TO DO:
A - List every number written in digits within the inequality in the post on solving a trigonometric inequality.
B - According to the post on solving a trigonometric inequality, what does its writer have no problems with?

=== DOCUMENT TEXT ===

Solve $6\sin x \cos 2x\ge 0$

Question

How can I solve the following inequality: $${6\sin x\cos 2x\ge 0}$$ Can you give me an explicit explanation of how this exercise can be understood. I have no problems with trigonometric equations, but when it comes to inequailities of this type, where I have to combine the solutions from two or more inequalities solved apart, I get really confused. Thank you!

=== DATA SUPPLIED ===

# Neural-network predictions for real and hypothetical materials (not calculations)

ML-r2SCAN+rVV10 predicts that a neutral oxygen vacancy in Sr4GeO2 (space group Pnma, orthorhombic) (O-rich) has a formation energy of 6.83 eV. ML-r²SCAN predicts that the (01-12) surface of Bi2MnGeS6 (space group R3) has an ionization potential of 5.35 eV. ML-r2SCAN+rVV10 gives the (11-20) surface of Y6PtBi2 (space group P-62m) a surface energy of 1.06 J/m². ML-r2SCAN+rVV10 predicts that the (11-22) Rh3Y2Sb surface (space group P6_3/mmc, hexagonal) has a surface energy of 1.70 J/m². ML-r2SCAN+rVV10 predicts that a Pd(100) contact to 1L-GeSe has a unrelaxed work of separation of 2.93 J/m². ML-r2SCAN with hybrid band edges gives amorphous Zn0.6Sc0.4O1.2/GaSb (remark: a learned potential made the glass; this method failed a lab check) an electron barrier of 0.92 eV. ML-r²SCAN gives the (01-18) surface of Ce3Mg (space group R-3m) a work function of 3.17 eV. ML-r2SCAN+rVV10 with HSE06 band edges gives Ga(010) bonded to tetragonal zirconia-type HfO2(001) an electron barrier of 1.64 eV. ML-r²SCAN gives TiNaOF3 (space group P2_1/c, monoclinic) a mean electron effective mass of 9.4 electron masses. ML-r²SCAN gives amorphous Si-Al-Ta-O-N (cation ratio Si:Al:Ta = 51:27:22, N/(N+O) = 0.33) (remark: a learned potential made the glass) a formation energy of -2.26 eV/atom. ML-r2SCAN+rVV10 gives the (12-30) surface of CsNb3Te3 (space group P63/m) a work function of 3.41 eV. ML-RPBE gives the (100) FeMoNb2 surface (space group P4/nmm, tetragonal) an adsorption energy of OH by RPBE of -1.56 eV.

monolayer MoSe2 on ZrSiS | ML-r2SCAN+rVV10 | Wad (unrelaxed): 0.30 J/m2
1L-GeS/Os(0001) interface | ML-r2SCAN+rVV10 | Wad (unrelaxed): 2.40 J/m2
monolayer GaS on Tl(10-10) | ML-r2SCAN+rVV10 | Wad (unrelaxed): 0.29 J/m2
1L-PtSe2/PtTe interface | ML-r2SCAN+rVV10 | Wad (unrelaxed): 0.35 J/m2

# Approximate values from a learned model for known or invented materials (not simulated directly)

crystal  symmetry  theory  remark  estimated band gap Eg [eV]
C₉H₁₁Cl₃N₂O₅  P1̄  ML-evGW0  -  6.0
CuSbSe2  P3m1  ML-HSE06 hybrid DFT  -  1.0
PdC10N2H10Cl2  C2  ML-HSE06 hybrid DFT  -  3.5
Li5InSe3  Cmcm  ML-HSE06 hybrid DFT  -  1.4
ScAuCaTe₃  P2₁/m  ML-HSE06 hybrid DFT  -  0.5
Sr2GaN  C2/m  ML-HSE06 hybrid DFT  -  0.0
Sc₃Th₅  Cmmm  ML-HSE06 hybrid DFT  -  0.0
MgY₂Se₃  I4/mmm  ML-HSE06 hybrid DFT  -  0.0
K₄LaCsI₈  I4̄  ML-DD-RSH-CAM with spin-orbit coupling  -  5.6
Mn₂TiAsN  I4̄2m  ML-HSE06 hybrid DFT  -  0.0
Np3Pa3Sb2N8  I-42m  ML-HSE06 hybrid DFT  -  0.3
Ti₂ZnSc₂O₈  Cc  ML-HSE06 hybrid DFT  -  4.6
Cu₃Mg₂O₅  Immm  ML-HSE06 hybrid DFT  -  2.8
Al₂NbSr₂Se₂S  P321  ML-G0W0 with spin-orbit coupling  -  0.6
GdCN₂F  Cmcm  ML-HSE06 hybrid DFT  -  4.1
DyGdLi₃Na₃Sb₄O₁₂  P2  ML-HSE06 hybrid DFT  4f levels left out  3.1
In3LaOs2Si2O12  P21  ML-HSE06 hybrid DFT  -  1.7
AlInCu₂S₄  I4̄  ML-HSE06+D3  -  2.2
GaLiSi₂SeS  Pc  ML-DD-r2SCANH with spin-orbit coupling  -  1.9
NpTm₆O₁₂  R3̄  ML-HSE06 hybrid DFT  4f levels left out  3.8
N₁₅H₂₀O₄Cr  P1̄  ML-HSE06 hybrid DFT  -  4.2
C₂H₂SrO₄  P4₃2₁2  ML-HSE06 hybrid DFT  -  6.7
CrAu14Sn  Amm2  ML-HSE06 hybrid DFT  -  0.0
LiCu₂TeS₂  Cmc2₁  ML-HSE06 hybrid DFT  -  0.0
MgZr(CO3)2  R-3  ML-HSE06 hybrid DFT  -  5.1
Rb2CaBi2S2O11  P1  ML-HSE06 hybrid DFT  -  4.7
Li3AlF6  R-3  an ML model of an optimally tuned hybrid  -  11.3
BaYMgNbO6  P1  ML-HSE06 hybrid DFT  -  5.1
orthorhombic TiGd₂O₅  -  ML-HSE06 hybrid DFT  -  5.2
BaCs₃H₅  Immm  ML-G0W0 with spin-orbit coupling  -  4.1
CuGd₂SO₇  Pm  ML-G0W0 with spin-orbit coupling  -  3.7
ordered Rb₀.₈K₀.₂Br  Immm  ML-HSE06 hybrid DFT  -  5.5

At the ML-r²SCANh level, ordered BaSrSi1.5Ge1.5O8 (C2/m) shows a static permittivity of 8.8.
According to ML-r²SCAN and r²SCAN+rVV10, K4ZnI6 (P4/mnc) has a static permittivity of 6.48.
According to ML-r²SCAN and HSE06, Zn2Mg7O9 (Pmc21) has a static permittivity of 7.4.
At the ML-r²SCAN and HSE06 level, La15LuSi24O72 (P1) shows a static permittivity of 9.9.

===

WRITTEN ANSWERS:
A - 6, 2, 0

B - Trigonometric equations.